They have been operating on a surplus since 2011 and are now hitting critical points.
The most recent data from the 2014′s fourth quarter reveals an average LTD ratio of 93.2 percent for the top 12 Korean banks.
Shinhan Bank’s LTD ratio is the highest of the listed banks at 102.3 percent signifying that it has exceeded the funds available from deposits for loans.
The next highest LTD ratio is held by Commonwealth Business Bank (CBB) at 99.5 percent, then BBCN at 98.1 percent, Open Bank at 97.8 percent, Wilshire Bank at 97.2 percent, Woori America at 95.4 percent, Pacific City Bank 93.2 percent, U.S. Metro at 90.4 percent and Uni Bank at 90.3 percent.
The lowest LTD ratio belongs to Hanmi Bank at 78.1 percent, mainly due to its recent acquisition of United Central Bank in Texas.

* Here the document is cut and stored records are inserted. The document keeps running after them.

Properties predicted by machine learning for possibly hypothetical materials

[ML-r²SCAN with HSE06 band edges] Ba2GeTe2S2 in P21/m, Al on S's site, in the growth that favours it most (remark: further charges may be stable): midgap formation energy = 3.25 eV
[an ML model of the study of a defect (r²SCAN, against HSE06's band edges)] CuMn2AlSe4 in I-42m, interstitial H (remark: further charges may be stable): defect formation energy at mid-gap under the most favorable growth conditions = 1.76 eV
ML estimates for known or invented materials:

monoclinic Rb2SbBr5 in C2
functional: ML-DFT (r2SCAN)
r2SCAN gap without the coupling: 2.21 eV

monoclinic C13H9ClN2O2 in P21
functional: ML-r2SCAN + SOC
r2SCAN gap with the coupling: 2.74 eV

hexagonal Hf5Pt3O in P63/mcm
functional: ML-DFT (r2SCAN)
interband ε2 (2 eV): 17.9

tetragonal KRb3Mn4O16 in I41/a
functional: ML-DFT (r2SCAN)
r2SCAN gap without the coupling: 2.23 eV

rhombohedral HfZnGa6 in R-3m, (10-11) face
functional: ML-DFT (r2SCAN)
tensile surface stress averaged over directions: 1.14 N/m

orthorhombic Ba2SbYS5 in Cmc21
functional: ML-r2SCAN+rVV10
transverse sound speed: 2.35 km/s

monoclinic In2BiSbPd10 in C2/m
functional: ML-DFT (r2SCAN)
daylight through a 10 nm film: 26.0 %

Y2MgRhO6 in R3
functional: ML-DFT (r2SCAN)
vibrational free energy (200 K): 54.6 meV/atom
# Properties predicted by machine learning for materials that may not exist (not calculations)

formula & functional & remark & RI at 633 nm \\
\hline
amorphous 48SnO$_{2}$-45ZnO-7HfO$_{2}$ (mol%) & ML-r2SCAN with HSE06's shift & a learned potential made the glass; this method failed a lab check & 2.058 \\
amorphous 74.5HfO$_{2}$-13.8ZrO$_{2}$-6.4Ta$_{2}$O$_{5}$-5.3SiO$_{2}$ (mol%) & ML-r2SCAN with HSE06's shift & a learned potential made the glass; this method failed a lab check & 2.089 \\
amorphous Ta74B14Al8La4 oxide & ML-r2SCAN with HSE06's shift & a learned potential made the glass; this method failed a lab check & 1.999 \\
amorphous 73.9Al$_{2}$O$_{3}$-26.1TiO$_{2}$ (mol%) & ML-r2SCAN with HSE06's shift & a learned potential made the glass; this method failed a lab check & 1.799 \\
amorphous 52.1In$_{2}$O$_{3}$-18.8Al$_{2}$O$_{3}$-29.1ZnO (mol%) & ML-r2SCAN with HSE06's shift & a learned potential made the glass; this method failed a lab check & 2.014 \\
amorphous Si$_{0.88}$Ta$_{0.12}$O$_{0.824}$N$_{0.824}$ & ML-r2SCAN with HSE06's shift & a learned potential made the glass; this method failed a lab check & 1.881 \\
amorphous 79SiO$_{2}$-11GeO$_{2}$-10WO$_{3}$ (mol%) & ML-r2SCAN with HSE06's shift & a learned potential made the glass; this method failed a lab check & 1.538 \\
amorphous 69.8MgO-24.3ZrO$_{2}$-5.8Al$_{2}$O$_{3}$ (mol%) & ML-r2SCAN with HSE06's shift & a learned potential made the glass; this method failed a lab check & 1.839 \\
amorphous Ca$_{0.4}$Si$_{0.3}$Ba$_{0.3}$O$_{0.777}$N$_{0.349}$ & ML-r2SCAN with HSE06's shift & a learned potential made the glass; this method failed a lab check & 1.943 \\
amorphous 82.4TiO$_{2}$-11.2B$_{2}$O$_{3}$-6.5In$_{2}$O$_{3}$ (mol%) & ML-r2SCAN with HSE06's shift & a learned potential made the glass; this method failed a lab check & 2.231 \\
amorphous 68.5Al$_{2}$O$_{3}$-16.7In$_{2}$O$_{3}$-14.8HfO$_{2}$ (mol%) & ML-r2SCAN with HSE06's shift & a learned potential made the glass; this method failed a lab check & 1.790 \\
amorphous B73Y27 oxynitride with 14% N & ML-r2SCAN with HSE06's shift & a learned potential made the glass; this method failed a lab check & 1.743 \\
amorphous Ti$_{0.66}$Si$_{0.3}$Al$_{0.04}$O$_{1.251}$N$_{0.486}$ & ML-r2SCAN with HSE06's shift & a learned potential made the glass; this method failed a lab check & 2.297 \\
amorphous 67.3In$_{2}$O$_{3}$-19.6Ga$_{2}$O$_{3}$-13.1ZnO (mol%) & ML-r2SCAN with HSE06's shift & a learned potential made the glass; this method failed a lab check & 2.099 \\
amorphous 73B$_{2}$O$_{3}$-27Al$_{2}$O$_{3}$ (mol%) & ML-r2SCAN with HSE06's shift & a learned potential made the glass; this method failed a lab check & 1.506 \\
amorphous 81Bi$_{2}$O$_{3}$-19La$_{2}$O$_{3}$ (mol%) & ML-r2SCAN with HSE06's shift & a learned potential made the glass; this method failed a lab check & 2.296 \\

When banks are operating above 90 percent it means that they are aggressively loaning in an attempt to raise profit levels.
If they are below 80 percent, it usually means that they are handling loans in a more conservative fashion.

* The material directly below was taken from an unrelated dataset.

Estimates from a network trained on simulations for known or invented materials (not simulated directly).

ML-r2SCAN meta-GGA predicts that crystalline Ta3AlN4 on amorphous ZrO2 (remark: a learned potential made the glass) has a unrelaxed work of separation of 2.3 J/m². an ML model of a dielectric-dependent hybrid+SOC predicts that the junction between PbHfO3 and Pb0.5Ba0.5TiO3 grown on NdGaO3(001) (remark: this method failed a lab check) has an electron barrier from the first layer into the second of -0.6 eV. ML-r2SCAN+rVV10 with HSE06 band edges predicts that I-42m Zr3GeO8(101) on Fd-3m Gd2Ti2O7(100) (remark: 4f levels left out) has a valence offset (film less substrate) of 0.3 eV. ML-r2SCAN meta-GGA predicts that the (010) surface plane of La4Ge2Pt3Au [Cmcm] has a work function of 3.0 eV. ML-r2SCAN with HSE06 band edges predicts that the Ta5B6/β-Ga2O3(001) interface (remark: this method failed a lab check) has an electron barrier of 0.3 eV. ML-r2SCAN meta-GGA gives a SnTa/Al2O3 stack, with 7 interfacial O atoms per nm² (remark: a learned potential made the glass; this method failed a lab check) an effective work function of 4.8 eV. ML-r2SCAN meta-GGA predicts that GeS2 [Pnma] has a mean electron effective mass of 0.5 m_e. ML-DD-r2SCANH with spin-orbit coupling predicts that Ag2HgSiSe4 [I-4] has an estimated band gap of 1.3 eV. ML-r2SCAN meta-GGA predicts that the (131) surface plane of intermetallic LaPdAl2 [Cmcm] has a work function of 3.6 eV. ML-HSE06+SOC predicts that the junction between In0.1875Al0.125Ga0.6875As and AlAs grown on Al0.875Ga0.125As0.4375Sb0.5625(001) (remark: this method failed a lab check) has a hole barrier from the first layer into the second of 0.4 eV. ML-r2SCAN meta-GGA predicts that Ag8Po9B4Te3 [P4/mmm] has a formation energy of 0.1 eV/atom. ML-r2SCAN+rVV10 predicts that the 1L ZrS3/Ni(111) interface has a unrelaxed work of separation of 2.5 J/m².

Values estimated by a neural network for possibly hypothetical materials

ML-r2SCAN+rVV10 run on Na(111) (Im-3m)/La2O2Te(101) (I4/mmm) (remark: this method failed a lab check) finished: work of interfacial separation = 0.67 J/m^2
ML-r2SCAN+U run on CuCeO3 (P-1, triclinic) finished: bulk modulus B = 139 GPa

One of the main reasons for the increase is due to rising real estate prices, putting banks in a position to loan more of their available funds.
The 12 banks’ deposit total actually rose from $14.4 billion in the fourth quarter of 2013 to $16.8 billion in the fourth quarter of 2014. But the amount of loans also rose from $13.6 billion to $15.7 billion in those same quarters.
According to Korean bank officials, it’s simply the case of supply (deposits) being unable to keep up with demand, as they try to stay within the guidelines of the Federal Deposit Insurance Corporation (FDIC).